01/25/2017 10:29 am ET Updated Jan 25, 2017

When my daughter was 6 years old, my mother offered to buy her a horse.

“Absolutely not.” I said.

“But she loves horses,” my mom insisted. “They’re her passion.”

“Forget it.” I huffed. And sadly, I did everything in my power to discourage my daughter from even thinking about life as an equestrian. I was scared of horses, and I didn’t like riding them. They weren’t my cup of tea.

Luckily, my mother grand-parented my daughter in the way that I should have parented her. And I’m not talking about spoiling a grandkid by buying her a horse. I’m talking about championing her passion.

From the time my daughter was about two, we knew she had a unique affinity for horses. There was a special twinkle in her eye, and I swear it was in the shape of a horse. As a first-time parent, I didn’t see the value in this.

Thankfully, my mother did. Not long after my staunch objection to the horse idea, my mom introduced me to the world of trainers and tack and large-animal vets and lead ropes and lunge lines—things that had never before been part of my vocabulary. All because she wanted to fan the fire in my daughter’s belly.

Now, after eight years of hauling my daughter back-and-forth to riding lessons and horse shows and Interscholastic Equestrian Association competitions, I owe my mother a giant thank-you. Because as painfully inconvenient—and expensive—as the process has been at times, it has taught my 14-year-old some of life’s most valuable lessons. Here are a few:

1. My daughter’s passion has taught her to be independent. To become an equestrian was her dream, not mine. This is her thing. She will soon be in charge of her own life, and will be making decisions for herself. The independence she’s gained from identifying and pursuing her passion for horses is invaluable. It’s built a confidence in her soul that I could never place there.
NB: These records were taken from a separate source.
Cu 8.819 2.191 6.135
Cu 11.325 2.191 6.135
Cu 2.528 4.351 6.085
Cu 5.036 4.353 6.073
Cu 7.545 4.351 6.084
Cu 10.072 4.359 6.081
Cu 3.792 6.544 6.091
Cu 6.282 6.544 6.09
Cu 8.807 6.535 6.075
Cu 11.337 6.534 6.075
Cu 10.072 8.718 6.091
Cu 5.036 8.712 6.163
Cu 5.037 2.917 8.141
Cu 8.793 5.016 8.107
Cu 11.35 5.015 8.107
Cu 3.806 5.072 8.121
Cu 6.267 5.071 8.118
Cu 10.075 7.246 8.099
Cu 7.505 7.318 8.067
Cu 12.643 7.316 8.068
Cu 1.268 0.744 8.197
Cu 8.805 0.743 8.197
Cu 3.781 0.766 8.158
Cu 6.293 0.765 8.157
Cu 2.537 2.901 8.201
Cu 7.537 2.901 8.201
Cu 10.072 2.903 8.218
Cu 5.039 7.241 8.287
W 7.624 5.952 10.169
W 12.514 5.95 10.173
W 10.07 5.613 10.299
W 8.811 7.952 10.275
W 11.343 7.955 10.275

A slab (Cu64W5, net moment 0.8 μB), relaxed in r2SCAN+rVV10 with the first 32 atoms held:
69
Lattice="10.0709 0 0 5.0354 8.7217 0 0 0 24.7" pbc="T T F"
Cu 1.259 0.727 2
Cu 3.777 0.727 2
Cu 6.294 0.727 2
Cu 8.812 0.727 2
Cu 2.518 2.907 2
Cu 5.035 2.907 2
Cu 7.553 2.907 2
Cu 10.071 2.907 2
Cu 3.777 5.088 2
Cu 6.294 5.088 2
Cu 8.812 5.088 2
Cu 11.33 5.088 2
Cu 5.035 7.268 2
Cu 7.553 7.268 2
Cu 10.071 7.268 2
Cu 12.589 7.268 2
Cu 2.518 1.454 4.056
Cu 5.035 1.454 4.056
Cu 7.553 1.454 4.056
Cu 10.071 1.454 4.056
Cu 3.777 3.634 4.056
Cu 6.294 3.634 4.056
Cu 8.812 3.634 4.056
Cu 11.33 3.634 4.056
Cu 5.035 5.814 4.056
Cu 7.553 5.814 4.056
Cu 10.071 5.814 4.056
Cu 12.589 5.814 4.056
Cu 6.294 7.995 4.056
Cu 8.812 7.995 4.056
Cu 11.33 7.995 4.056
Cu 13.848 7.995 4.056
Cu 10.085 4.401 6.045
Cu 8.854 6.534 6.044
Cu 2.518 0.006 6.066
Cu 5.028 0.006 6.113
Cu 1.264 2.178 6.066
Cu 3.768 2.176 6.123
Cu 6.288 2.184 6.126
Cu 8.791 2.177 6.055
Cu 2.519 4.351 6.113
Cu 5.035 4.353 6.126
Cu 7.562 4.366 6.117
Cu 6.281 6.524 6.055
Cu 13.843 6.537 6.105
Cu 11.354 6.555 6.119
Cu 12.582 8.72 6.105
Cu 15.1 8.718 6.086
Cu 10.038 3.008 7.969
Cu 7.624 7.189 7.968
Cu 1.262 0.729 8.101
Cu 8.782 0.771 8.13
Cu 5.059 7.219 8.131
Cu 3.784 0.687 8.219
Cu 6.29 0.726 8.17
Cu 2.487 2.933 8.219
Cu 5.003 2.888 8.19
Cu 7.55 2.918 8.172
Cu 3.773 5.084 8.17
Cu 6.302 5.079 8.172
Cu 8.829 5.097 8.174
Cu 11.342 5.113 8.157
Cu 10.099 7.266 8.157
Cu 12.633 7.294 8.216
W 10.358 1.923 10.155
W 6.845 8.009 10.155
W 14.492 8.368 10.383
W 2.687 1.553 10.46
W 1.009 0.578 12.094

A slab (Cu64W5, net moment 0.4 μB), relaxed in RPBE with the first 32 atoms held:
69
Lattice="10.3891 0 0 5.1946 8.9972 0 0 0 25.4805" pbc="T T F"
Cu 1.299 0.75 2.063
Cu 3.896 0.75 2.063
Cu 6.493 0.75 2.063
Cu 9.091 0.75 2.063
Cu 2.598 2.999 2.063
Cu 5.194 2.999 2.063
Cu 7.792 2.999 2.063
Cu 10.389 2.999 2.063
Cu 3.896 5.249 2.063
Cu 6.493 5.249 2.063
Cu 9.091 5.249 2.063
Cu 11.688 5.249 2.063
Cu 5.194 7.498 2.063
Cu 7.792 7.498 2.063
Cu 10.389 7.498 2.063
Cu 12.987 7.498 2.063
Cu 2.598 1.5 4.184
Cu 5.194 1.5 4.184
Cu 7.792 1.5 4.184
Cu 10.389 1.5 4.184
Cu 3.896 3.749 4.184
Cu 6.493 3.749 4.184
Cu 9.091 3.749 4.184
Cu 11.688 3.749 4.184
Cu 5.194 5.998 4.184
Cu 7.792 5.998 4.184
Cu 10.389 5.998 4.184
Cu 12.987 5.998 4.184
Cu 6.493 8.248 4.184
Cu 9.091 8.248 4.184
Cu 11.688 8.248 4.184
Cu 14.286 8.248 4.184
Cu 5.194 0.005 6.295
Cu 7.801 0.005 6.29
Cu 10.387 0.015 6.284
Cu 3.879 2.242 6.279
Cu 9.103 2.24 6.284
Cu 1.305 2.253 6.316
Cu 6.5 2.252 6.264
Cu 5.182 4.491 6.258
Cu 7.796 4.502 6.261
Cu 10.388 4.498 6.296
Cu 12.972 4.488 6.279
Cu 6.498 6.749 6.261
Cu 9.091 6.748 6.282
Cu 11.691 6.745 6.295
Cu 3.901 6.753 6.263
Cu 7.791 8.996 6.296
Cu 5.156 2.938 8.346
Cu 7.858 2.976 8.347
Cu 3.824 5.245 8.346
Cu 6.478 5.24 8.328
Cu 5.208 7.566 8.347
Cu 3.896 0.732 8.429
Cu 6.498 0.729 8.396
Cu 1.317 0.759 8.421
Cu 10.406 3.01 8.421
Cu 9.115 5.262 8.42
Cu 11.673 5.257 8.429
Cu 7.816 7.512 8.42
Cu 10.395 7.501 8.39
Cu 12.971 7.512 8.395
Cu 9.082 0.745 8.474
Cu 2.606 3.004 8.463
W 6.543 2.434 10.509
W 5.032 4.405 10.518
W 4.08 6.699 10.509
W 7.708 4.471 10.575
W 6.427 6.689 10.575

A slab (Cu64W5), relaxed in PBEsol with the first 32 atoms held:
69
Lattice="10.08 0 0 5.04 8.7295 0 0 0 24.7222" pbc="T T F"
Cu 1.26 0.728 2.002
Cu 3.78 0.728 2.002
Cu 6.3 0.728 2.002
Cu 8.82 0.728 2.002
Cu 2.52 2.91 2.002
Cu 5.04 2.91 2.002
Cu 7.56 2.91 2.002
Cu 10.08 2.91 2.002
Cu 3.78 5.093 2.002
Cu 6.3 5.093 2.002
Cu 8.82 5.093 2.002
Cu 11.34 5.093 2.002
Cu 5.04 7.275 2.002
Cu 7.56 7.275 2.002
Cu 10.08 7.275 2.002
Cu 12.6 7.275 2.002
Cu 2.52 1.455 4.06
Cu 5.04 1.455 4.06
Cu 7.56 1.455 4.06
Cu 10.08 1.455 4.06
Cu 3.78 3.637 4.06
Cu 6.3 3.637 4.06
Cu 8.82 3.637 4.06
Cu 11.34 3.637 4.06
Cu 5.04 5.819 4.06
Cu 7.56 5.819 4.06
Cu 10.08 5.819 4.06
Cu 12.6 5.819 4.06
Cu 6.3 8.002 4.06
Cu 8.82 8.002 4.06
Cu 11.34 8.002 4.06
Cu 13.861 8.002 4.06
Cu 2.517 0.002 6.118
Cu 5.034 0.002 6.112
Cu 7.571 0.006 6.105
Cu 10.077 0.019 6.105
Cu 1.265 2.185 6.14
Cu 3.76 2.174 6.099
Cu 6.305 2.182 6.079
Cu 8.835 2.171 6.105
Cu 5.029 4.359 6.073
Cu 7.566 4.37 6.079
Cu 10.08 4.361 6.118
Cu 12.583 4.352 6.098
Cu 6.307 6.55 6.079
Cu 8.824 6.549 6.096
Cu 11.339 6.541 6.112
Cu 3.782 6.552 6.079
Cu 6.301 0.698 8.138
Cu 5.001 2.855 8.095
Cu 7.621 2.89 8.089
Cu 3.713 5.085 8.095
Cu 6.28 5.081 8.095
Cu 5.053 7.338 8.089
Cu 12.574 7.29 8.138
Cu 1.274 0.734 8.189
Cu 3.78 0.714 8.197
Cu 2.524 2.912 8.228
Cu 10.092 2.919 8.189
Cu 8.847 5.112 8.167
Cu 11.328 5.098 8.197
Cu 7.591 7.288 8.167
Cu 10.083 7.276 8.154
Cu 8.806 0.719 8.258
W 6.351 2.316 10.19
W 4.862 4.262 10.25
W 3.921 6.524 10.19
W 7.514 4.336 10.278
W 6.252 6.522 10.278

A slab (Cu64W5, net moment 0.5 μB), relaxed in RPBE with the first 32 atoms held:
69
Lattice="10.3891 0 0 5.1946 8.9972 0 0 0 25.4805" pbc="T T F"
Cu 1.299 0.75 2.063
Cu 3.896 0.75 2.063
Cu 6.493 0.75 2.063
Cu 9.091 0.75 2.063
Cu 2.598 2.999 2.063
Cu 5.194 2.999 2.063
Cu 7.792 2.999 2.063
Cu 10.389 2.999 2.063
Cu 3.896 5.249 2.063
Cu 6.493 5.249 2.063
Cu 9.091 5.249 2.063
Cu 11.688 5.249 2.063
Cu 5.194 7.498 2.063
Cu 7.792 7.498 2.063
Cu 10.389 7.498 2.063
Cu 12.987 7.498 2.063
Cu 2.598 1.5 4.184
Cu 5.194 1.5 4.184
Cu 7.792 1.5 4.184
Cu 10.389 1.5 4.184
Cu 3.896 3.749 4.184
Cu 6.493 3.749 4.184
Cu 9.091 3.749 4.184
Cu 11.688 3.749 4.184
Cu 5.194 5.998 4.184
Cu 7.792 5.998 4.184
Cu 10.389 5.998 4.184
Cu 12.987 5.998 4.184
Cu 6.493 8.248 4.184
Cu 9.091 8.248 4.184
Cu 11.688 8.248 4.184
Cu 14.286 8.248 4.184
Cu 2.6 0.005 6.25
Cu 1.304 2.25 6.249
Cu 9.071 2.241 6.245
Cu 10.403 4.537 6.228
Cu 6.477 6.735 6.245
Cu 9.13 6.741 6.228
Cu 5.182 0.01 6.302
Cu 7.79 0 6.295
Cu 3.882 2.241 6.317
Cu 6.486 2.252 6.307
Cu 2.599 4.483 6.302
Cu 5.193 4.49 6.307
Cu 7.798 4.502 6.297
Cu 3.895 6.747 6.295
Cu 11.714 6.763 6.301
Cu 15.577 8.993 6.273
Cu 10.354 3.102 8.22
Cu 7.863 7.417 8.22
Cu 1.311 0.757 8.328
Cu 6.486 0.749 8.407
Cu 9.062 0.789 8.407
Cu 5.163 2.981 8.43
Cu 7.793 3.009 8.413
Cu 3.892 5.242 8.408
Cu 6.502 5.244 8.412
Cu 9.107 5.258 8.408
Cu 11.699 5.272 8.394
Cu 5.214 7.452 8.407
Cu 10.415 7.496 8.394
Cu 3.898 0.71 8.506
Cu 2.564 3.021 8.505
Cu 13.031 7.523 8.464
W 10.698 1.944 10.439
W 7.035 8.294 10.441
W 14.992 8.657 10.734
W 2.718 1.572 10.812
W 1.04 0.59 12.438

2. Her passion has taught my daughter to persevere. If you love something, you don’t easily give up on it. We’ve been through overseas moves, broken bones from nasty falls, and last place finishes (or no place finishes) in horse shows and, still, the fire burns inside of my daughter. Her passion sustains her desire to continue riding. I hope this concept will carry over into other aspects of her life as well.

3. Her passion requires self-control. Success in the equestrian world certainly requires self-control. Maintaining composure under pressure is the entire point of competing in a hunter-jumper show. Imagine yourself on a 1,000-pound animal that spooks for no reason—as you’re heading over a jump—and then tries to buck you off. This is the ultimate test of keeping your cool under extremely stressful circumstances. The self-control she has learned from riding is something I also hope she can apply to real life, no matter what it may bring.

4. My daughter has learned to cope with tough things by leaning on her passion. After suffering through my divorce and the death of my mother (a particularly difficult time), my daughter channeled her grief into riding. On the bad days, she’d go out to the barn and remember what made her feel good again—riding horses. I pray that she will continue to turn to this passion whenever life gets hard, instead of choosing destructive things like drugs and alcohol.

If your child has a passion, he or she has a gift. As parents, we should encourage our children to identify and develop these gifts, even if we can’t truly relate to them. We’re wired to want our kids to follow our dreams, and not their own. But the value attained from supporting them in what they love to do can be immeasurable.

Please understand one thing. I’m not advocating that you risk bankruptcy (or take other extreme measures) to support your child’s love of anything. I’m simply suggesting that by cultivating the passions that come from within our children—and not from us as parents—we’re raising strong, independent kids who will likely persevere and, hopefully, learn self-control and healthy coping skills along the way.